Parent warning: children may suffer from posing exhaustion while taking a good picture.
Character in a story
A straightforward composition, slight colour tweaking, her favourite past time, her native garments, her favourite spot, her eyes, her experiences, her mannerisms, her personality, her character and her story.
A portrait does not only show an image but a good portrait will also show the subject’s personality, attitude, state of mind, their mannerisms and most of all reveal and showcase their character to tell a story.
Offer more than the subject’s face, challenge yourself in paying more attention on the smallest detail and sometimes you don’t need to be fancy.
All you need is an interesting subject and a character in the story…
The story within a story
Under the soaring afternoon heat, doing some initial prep work for a group shoot in a small barn I noticed that a small crowd had gathered to checkout what was going on. It wasn’t often that a group of creative people with cameras, reflectors and make-up kits venture into a small farming bario without attracting some attention.
I stood by the barn door and saw a peeping eye right next to a small partition on the wall. Checked my camera settings, aimed my lens, composed the image, made sure I had the right focus and pushed the shutter button. Soon after I took the shot, the kid noticed me and shyly tried to walk away, I caught him just before he left and asked him if he wanted to see the photo I just took, he obliged, we sat down and he asked me what was going on. His curiosity instantly turned into a deeper need to learn and to ask more questions and as far as I remember I might have spent an hour just sharing the passion of taking photos, the discipline of slowing things down to look for moments such as this and the joy of dissecting every mental image.

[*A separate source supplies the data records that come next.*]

| Formula | Method | Remark | Bond dissociation energy at 298 K (as an enthalpy) [kJ mol⁻¹] |
|---|---|---|---|
| gas-phase reaction Zr(SiMe3)4 → Zr(SiMe3)3 + SiMe3 | ωB97M(2)//PBE0-D3(BJ) | not checked against measurements | 238.3 |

{"compound": "Co3Ni", "space_group": "#129", "method": "DFT-r2SCAN", "computed VBM–CBM gap [eV]": 0.00}
{"compound": "Nb(SeO3)F3", "space_group": "#148", "method": "r2SCAN+rVV10", "heat of formation [eV per atom]": -2.30}
{"compound": "La6Ga2Ge", "space_group": "#189", "system": "(20-21) surface plane", "method": "DFT-r2SCAN", "specific surface energy [J m-2]": 0.87}
{"compound": "Cs2CrO4", "space_group": "Pnma", "method": "r2SCANh", "heat of formation [eV per atom]": -2.07, "experiment": "formation enthalpy = -341.57 kcal/mol (298 K)"}
{"compound": "Sr4Bi2O", "space_group": "P4/nmm", "method": "SCAN", "heat of formation [eV per atom]": -1.53}
{"compound": "RuTeS", "space_group": "P213", "method": "r2SCAN+rVV10", "heat of formation [eV per atom]": -0.51}
{"compound": "Y6Hf5N9", "space_group": "#160", "system": "dilute O dopant", "method": "DFT-r2SCAN", "solution energy of O on the N site [eV]": -6.39, "N-site substitutional solution enthalpy of O at solute saturation [eV]": 0.22, "change in supercell volume on replacing one nitrogen atom with oxygen [Å3]": -1.3}
{"compound": "Pt8Cu", "space_group": "#139", "method": "DFT-r2SCAN", "elastic shear modulus [GPa]": 79, "E-modulus [GPa]": 216}
{"compound": "Fe6AlTe3", "space_group": "#63", "method": "DFT-r2SCAN", "net magnetic moment μ [μ_B/atom]": 1.74}
{"compound": "Tl3Y5O12", "space_group": "#148", "system": "neutral O monovacancy", "method": "DFT-HSE06", "total magnetic moment change ΔM upon vacancy formation [μB]": 0.00}
{"compound": "ordered Mg0.75Zn0.25O", "space_group": "#194", "method": "DFT-HSE06", "computed minimum direct band gap [eV]": 4.57, "crystal density [g cm⁻³]": 3.79, "energy above the convex hull of competing phases [meV/atom]": 52}
{"compound": "Ga15AlHfSn7O40", "space_group": "#1", "method": "r2SCANh", "V/N [Å^3/atom]": 11.9}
DFT results

crystal	symmetry	functional	formation energy per atom [eV/atom]
Co₃P₂O₈	Cmce	DFT (PBEsol)	-1.6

Simulation summary

proustite (Ag3AsS3) by DFT (r2SCAN) => atomic volume 21.7 Å³/atom; vs measured: volume = 21.03 Å³/atom (300 K, diffraction)
BiYAg2S4 (space group R-3m) by DFT-PBE => atomic volume 22.1 Å³/atom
Computed values

crystal, space group, method, avg. Bader charge (Ag) [e], avg. Bader charge (C) [e], avg. Bader charge (O) [e], avg. Bader charge (N) [e], avg. Bader charge (H) [e]
C₆H₄AgNO₂, "P2₁/c, no. 14", r2SCAN+rVV10, 0.65, 0.45, -1.24, -1.31, 0.10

He ended up staying with us for the rest of the shoot and afterwards said our goodbyes, packed up and left. I will never know if this kid ever tried to pick up a camera and fiddled with it, one thing I know, every time I see this image I will always remember that this curious eye turned into a moment for me to share the passion of taking snapshots such as this.

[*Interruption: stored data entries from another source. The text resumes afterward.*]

First-principles data

Task: estimate the HSE06 hybrid DFT result for the Bi2AsS2(010) surface [C2/m, no. 12] (4.0 Å thick film).
Answer: computed lowest direct bandgap 1.620 eV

## BeOs2Si (Fm-3m, #225), (110) slab, film 4.1 angstroms in thickness
GGA-PBEsol results
surface energy: 2.91 J/m2

## Zn2SeTe (R3m), (11-20) surface, 6.3 Å film
PW91 results
remark: doubtful: it includes the strain energy of another functional's geometry
surface energy: 0.27 J/m2

## Ti2HfCN2 (Immm, #71), (001) slab, film 13.9 angstroms in thickness
GGA-PBE results
surface energy: 2.57 J/m2

## CrFeTe2 (P-3m1), (10-10) surface, 13.9 Å film
GGA-PBEsol results
surface energy: 0.80 J/m2

## NiO (Fm-3m), (110) surface, 7.2 Å film
LDA results
remark: doubtful
surface energy: 1.30 J/m2

## NbAsP (C2/m, #12), (100) slab, film 7.9 angstroms in thickness
GGA-PBEsol results
surface energy: 2.32 J/m2

## FeSeS (Pmn21, #31), (100) slab, film 3.5 angstroms in thickness
MACE-MPA-0 (machine-learned potential) results
surface energy: 0.78 J/m2

## ordered Sn0.5Si0.5O2 (I-4, #82), (100) slab, film 5.3 angstroms in thickness
GGA-PBEsol results
surface energy: 0.56 J/m2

The story in a portrait starts with a well focus eye…
This photo was taken at a photo assignment I did a few years back. I saw this gentleman outside a Catholic church asking passers-by for some extra change. I approached him hoping to start a conversation. He ended up sharing his story of losing everything, his livelihood, his love ones and according to him his dignity. I stood there and listened to him thinking of ways to encourage him (keeping the story of Job in mind), I decided to just listen and hear more, as a father myself I can only imagine the pain and hurt he’s been through.

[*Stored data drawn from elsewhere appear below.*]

When LaCuAl3 (space group I4mm) is calculated with isotropic Eliashberg theory in PBEsol, the superconducting critical temperature T_c from the isotropic Eliashberg equations is 0.0 K.
We ran isotropic Eliashberg theory in PBEsol on C14 Laves phase Na2Ba and found that its superconducting critical temperature T_c from the isotropic Eliashberg equations is 0.0 K.
When Ti2W (space group P-3m1) is calculated with isotropic Eliashberg theory in PBEsol, the superconducting critical temperature T_c from the isotropic Eliashberg equations is 12.2 K.
When molybdenum tetraboride (space group R-3m) is calculated with isotropic Eliashberg theory in r2SCAN, the superconducting critical temperature T_c from the isotropic Eliashberg equations is 0.0 K.
When ZnAl2 (space group P-3m1) is calculated with isotropic Eliashberg theory in PBEsol, the superconducting critical temperature T_c from the isotropic Eliashberg equations is 1.5 K.
When Ti3NbAu2C2 (space group P3m1) is calculated with isotropic Eliashberg theory in PBEsol, the superconducting critical temperature T_c from the isotropic Eliashberg equations is 2.0 K.
We ran isotropic Eliashberg theory in r2SCAN on ordered SnSb0.5As0.5 (space group R-3m) and found that its superconducting critical temperature T_c from the isotropic Eliashberg equations is 1.6 K.
We ran isotropic Eliashberg theory in PBEsol on TaNb2MoCo2 (space group Fmm2) and found that its superconducting critical temperature T_c from the isotropic Eliashberg equations is 1.5 K.
We ran isotropic Eliashberg theory in PBEsol on ScMo2AlC2 (space group P6_3/mmc) and found that its superconducting critical temperature T_c from the isotropic Eliashberg equations is 0.5 K.
We ran isotropic Eliashberg theory in PBEsol on Ti2Mo (space group P-3m1) and found that its superconducting critical temperature T_c from the isotropic Eliashberg equations is 9.5 K.
We ran isotropic Eliashberg theory in PBEsol on AuCdSb (space group F-43m) and found that its superconducting critical temperature T_c from the isotropic Eliashberg equations is 0.2 K.
We ran isotropic Eliashberg theory in PBEsol on Sr2GaAlSi2 (space group Pmm2) and found that its superconducting critical temperature T_c from the isotropic Eliashberg equations is 5.9 K.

It would have been very easy for me to take a portrait of this gentleman in his current state, sitting right next to this picturesque building door with crowds walking past him with only him noticing me and looking straight at my lens but I have come to know the man, I have heard his story and I felt it was more satisfying to show him in a different light, a smile. To him, his smile might have lasted for a second a mere reaction to whatever I said, maybe it was because he found someone who listened to him or maybe I had something on my forehead he found amusing I wouldn’t know, for that moment he forgot the hurt he forgot the pain…he smiled. For me his smile will surely last for more than a second, the conversation etched in my mind and the image printed and framed will always remind me of the deeper meaning of the photo and the story behind it.